For some reason odd reason, I think my video card is having serious problems. I reformatted my computer and installed Windows XP. I tried installing the latest nvidia drivers (43.45) and everything goes fine during the installation and I restart the computer as optioned. During the restart, the bios loads and XP starts to load, but then the monitor goes in standby mode, but I can still hear the music load in XP. I have no other option but to power off the system. It takes several tries just to get the bios to start again. When the bios does load, I start Windows in Safe Mode, but the screen is all garbled. After I do the system restore, everything is back to "normal."
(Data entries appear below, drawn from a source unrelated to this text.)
Simulation summary

| Formula | System | Functional | Remark | ⁶⁷Zn quadrupolar coupling constant C_Q [MHz] |
|---|---|---|---|---|
| amorphous InGaZnO4 (cooled at 3 K/ps) | Zn atom (bonded to 4 O; 3.22 Å from the defect) at interstitial H (charge -1; as H on metal; nearest metals Ga at 1.6 Å, In at 2.1 Å, Zn at 2.6 Å, Zn at 3.2 Å and Zn at 3.3 Å) | LAK on r2SCAN geometries | such values missed their lab check; a learned potential made the glass; usually not the lowest form at this charge; includes a lasting rearrangement of the glass; the sign means little, as η is near 1 | 17.8 |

Calculated properties

We ran r2SCAN+U on Co2Mn3Fe(PO4)6 in P1 and found that its stiffness coefficient c45 is 3.9 GPa, its stiffness coefficient c46 is -2.7 GPa and its stiffness coefficient c56 is 19.6 GPa.

When Sr3In2Sn4 in C2/m is calculated with DFT-r2SCAN, the resistivity–mean free path product along the worst axis is 67.1 ×10⁻¹⁶ Ω m².

When GeVTe4 in Cmc21 is calculated with r2SCAN+rVV10 shifted to the HSE06 gap, the RI at 589 nm (along a) is 4.36, the nb(589 nm) is 3.88 and the n (E ∥ c, λ = 589 nm) is 5.35.

When CaIr4In2Ge4 in I-42m is calculated with DFT-r2SCAN, the nearest-neighbour Ir–Ge distance is 2.36 Å, the nearest-neighbour Ir–In distance is 2.74 Å and the nearest-neighbour Ca–Ge distance is 3.19 Å.

We ran r2SCAN+rVV10 on PrTbH2Br4 in P-6m2 and found that its volume per atom is 23.3 Å³ per atom.

We ran DFT-r2SCAN on Gd2GaGe in Amm2 and found that its reflectance (λ = 450 nm) is 44 %, its reflectance (λ = 550 nm) is 45 %, its reflectance (λ = 633 nm) is 45 % and its reflectance (λ = 650 nm) is 45 %.

We ran DFT-r2SCAN on TiWP2 in Imm2 and found that its Ti 3d partial density of states at the Fermi level per eV per Ti atom is 0.15, its W 5d partial density of states at the Fermi level per eV per W atom is 0.13 and its P 3p partial density of states at the Fermi level per eV per P atom is 0.021.

When K2RaF4 in I41/amd is calculated with DFT-r2SCAN, the nearest-neighbour K–F distance is 2.64 Å and the nearest-neighbour Ra–F distance is 2.70 Å.

When GaPaV2O8 in Cmmm is calculated with DFT-r2SCAN, the magnetic moment per atom is 0.00 μ_B/atom.

We ran DFT-r2SCAN on Sc6In2BO in Fm-3m and found that its L* value is 79, its a* coordinate in CIELAB color space is -8, its CIELAB b* is -2 and its CIELAB chroma C* is 8.

We ran DFT-HSE06 on C26H38N6S2 in P-1 and found that its computed direct gap Eg^dir is 4.59 eV and its computed band gap with SOC is 4.55 eV.

When Ta7Nb2Pd in P-1 is calculated with DFT-r2SCAN, the 5d-projected electron count per Ta site in the occupied bands is 4.0, the normalized first moment of the occupied Ta 5d projected density of states about EF is -1.87 eV, the 4d-projected electron count per Nb site in the occupied bands is 4.3, the normalized first moment of the occupied Nb 4d projected density of states about EF is -1.73 eV, the 4d-projected electron count per Pd site in the occupied bands is 9.1 and the normalized first moment of the occupied Pd 4d projected density of states about EF is -3.86 eV.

Computed values

## Rh-Co-Ni-Al compound RhCo₂Ni₃Al₆ (space group P4mm, tetragonal)
r²SCAN results
density of states N(E) averaged over approximately E_F ± 0.4 eV: 0.399 states/eV per atom
electron spin polarization in an energy window around E_F: 6.88 %
largest atomic spin magnetic moment: 0.698 μ_B

## IrCuO4 (space group I41md), neutral Ir vacancy, 24-atom cell
DFT-LDA results
density of states N(E) averaged over approximately E_F ± 0.4 eV: 0.644 states/eV per atom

When I attempt to install the latest agp driver (1.14), the screen begins to become slightly garbled, but my screen is still displayed at 1280x1024. When I restart the computer everything boots fine, until it gets to loading windows where the scrolling bars become messed up. Windows then loads in another setting and the screen is once again garbled. I've pretty much learned to restore my computer without having to look at the screen.
Today I decided to stop being lazy and test the card on my parents computer. They have a MSI-845G Max card with onboard video. I plugged the Asus Ti4200 in the AGP slot and when I went to turn on the computer, it starts but doesn't boot and the monitor goes in standby mode. As soon as I unplug the card and hook the video cable back to the onboard video everything works fine again.
I went in the bios and changed the Graphics Adapter Priority setting from AGP/Int-VGA to PCI/Int-VGA just in case the computer recognizes it as a PCI card. With the setting at PCI/Int-VGA, the computer boots up, but then the monitor goes into standby, the same as on my computer. Does this mean the card is bad? Or did I miss a step when hooking it up to a computer with onboard video?